A number of articles struck me today, just glancing at headlines:
• Bomb kills 30 at Pakistan polling station
• Suicide blast kills 6, wounds 36 Afghans
• Suicide bomber kills 8 in Sri Lanka (17 others were injured)
Each of these attacks is as horrendous as the Southern California “Christmas Santa” rampage. Relentless carnage. Yet all pale in comparison to the strikes on Gaza:
• Israeli airstrikes widen scope against Gaza
Over 280 have been killed there, and hundreds more have been wounded. Which is on par, or exceeds, the casualty figures of the November Mumbai attacks. In apparent response and protest, there was a suicide bomber in Iraq who detonated himself in the middle of a crowd. So in response to killing Muslims, an outraged Muslim killed himself and harmed more Muslims. That is an utterly tragic irony.

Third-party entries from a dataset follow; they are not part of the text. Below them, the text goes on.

Machine-learning estimates, not calculations

With ML-predicted HSE06, we obtain for Ba on Zr's site next to P on O's site in monoclinic ZrO2 a binding energy (positive if they attract) (Ba_Zr(0) + P_O(+5) → Ba_Zr–P_O(+5)) of 3.67 eV.
Calculations on a nearest-neighbor pair of a P_C substitution and gallium in place of one carbon atom in 4H-SiC with ML-predicted HSE06 (remark: shallow levels aren't counted) yield a transition level above valence band (+1/0) of 0.94 eV.
With surrogate HSE06, we obtain for a nearest-neighbor pair of a W_Hf substitution and a Ca_Hf substitution in polar orthorhombic HfO2 a binding energy (positive if they attract) (Fermi level at mid-gap) of 0.93 eV.
Calculations on a nearest-neighbor pair of substitutional Y on the Al sublattice and Sr at an Al site in θ-Al2O3 with ML-HSE06 yield a binding energy when E_F lies at mid-gap of 0.09 eV.
With ML-estimated HSE06, we obtain for palladium in place of one silicon atom paired with a chromium interstitial in diamond cubic Si (Fd-3m) (remark: shallow levels aren't counted) a +1/0 thermodynamic level (from VBM) of 0.36 eV.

These calculated values have been blurred a little, so none is exact

4H-SiC, P on Si's site next to Sc on Si's site by approximate HSE06 → energy released by the reaction P_Si(+1) + Sc_Si(-1) → P_Si–Sc_Si(0) 0.82 eV
In0.5Ga0.5As, with In and Ga in alternate (001) planes (the real alloy is mostly random), vacancy on the In sublattice as a nearest neighbour of the As monovacancy by approximate HSE06 (remark: v_In can rearrange into a lower defect) → energy released by the reaction v_As(+1) + v_In(-1) → v_As–v_In(0) 1.64 eV
monoclinic HfO2, extra, interstitial lithium atom by approximate HSE06 (remark: some electrons of Li_i(-1) may be the host's own) → energy of the +1/-1 transition above the valence band top 5.29 eV
AlN in P63mc, In atom at an interstitial site in charge state +3, wurtzite by approximate r2SCAN (remark: r2SCAN's barrier changed by +0.38 eV from the smaller supercell to the larger, so it may not be converged in the cell's size; In r2SCAN a form with the displaced host atom further from the guest, or the host further rearranged, lies up to 0.3 eV below the lowest compact form) → kinetic barrier to long-range diffusion (within the (0 0 1) plane) 2.55 eV
θ-Al2O3, La interstitial carrying total charge +3 by approximate HSE06 → migration enthalpy (along [0 1 0]) 2.03 eV
β-Si3N4 in P63/m, nearest-neighbor pair of an oxygen interstitial and a silicon vacancy by approximate HSE06 (remark: v_Si–O_i(-2) can rearrange into a lower defect; v_Si–O_i can rearrange into a lower defect; v_Si can rearrange into a lower defect) → association energy for v_Si(-2) + O_i(0) → v_Si–O_i(-2) 1.43 eV
hexagonal La2O3 in P-3m1, Si on La's site next to a vacancy of O by approximate HSE06 → binding energy associated with Si_La(+1) + v_O(0) → Si_La–v_O(+1) 0.29 eV
GaP, As_int^+1, zinc-blende by approximate r2SCAN → activation energy for migration (in all three dimensions) 0.87 eV
cubic In2O3, F_O-N_O pair by approximate HSE06 → complex binding energy, F_O(+1) + N_O(+1) → F_O–N_O(+2) -0.57 eV
zinc-blende GaAs, O in place of one As atom paired with Zn at a Ga site by approximate HSE06 (remark: the host may rearrange around O_As(-1)) → binding energy (Fermi level at the conduction band's bottom) -0.17 eV
InGaZnO4 in P2/m, Mg at a Zn site beside Li on the Zn site, an ordered alloy by approximate HSE06 → binding energy (attraction positive) for Li_Zn(0) + Mg_Zn(0) → Li_Zn–Mg_Zn(0) 0.19 eV
h-BN in P63/mmc, B on the N site by approximate HSE06 → -1/-2 thermodynamic level (from VBM) 4.86 eV
Ga2O3 in C2/m, N hopping via vacancies, β-phase, on O's site, paired with a vacancy of O, charge -1 by approximate HSE06 → migration energy (along [0 1 0]) 4.08 eV
zinc-blende SiGe in F-43m, P on the Ge sublattice and one F atom in an interstitial position on neighbouring sites, an ordered alloy by approximate HSE06 (remark: P_Ge–F_i(+2) can rearrange into a lower defect; at or just beyond a band edge in HSE06) → charge transition level (+2/0) below the conduction band minimum 1.14 eV
α-quartz SiO2, N_O-V_O complex by approximate HSE06 (remark: N_O–v_O(+2) has rearranged away from the named sites) → charge-conserving binding energy for N_O(0) + v_O(+2) → N_O–v_O(+2) 0.99 eV
diamond cubic Si in Fd-3m, C at a site normally held by Si and the Zn-on-Si substitution on neighbouring sites by approximate HSE06 → pair binding energy (C_Si(0) + Zn_Si(0) → C_Si–Zn_Si(0)) 0.75 eV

Such horrific carnage and abject misery of the past sixty years will continue unabated unless peace is allowed to settle on the region. I would join in the call of the United Nations Security Council for Israeli and Gaza leaders to end mutual hostilities. I also call on other world powers to intercede and help broker a lasting accord. Finally, I call on the parents of the region to teach their children the only way to break this cycle of violence is to do well to their neighbors, and avoid acts of malice and cruelty towards each other. Provocation and death will only lead to more provocation and death. If there is injustice, find impartial third parties to broker a just solution.
In a wider call, it behooves us as a civilization to consider deeply the nature of driving people to such extremes that suicide-homicide becomes the de rigeur means to achieve the notoriety of social unhappiness. How can we have governments consider the redress of grievances of minorities without requiring the bi-directional slaughter of majority and minority populations? What sort of century are we setting up for ourselves when malcontented people repeatedly try to pull the society down with them? This sort of destructiveness leads towards the erosion of trust in basic civil society.
It is time that we, as a species, address our addiction to violence, towards ourselves and our neighbors.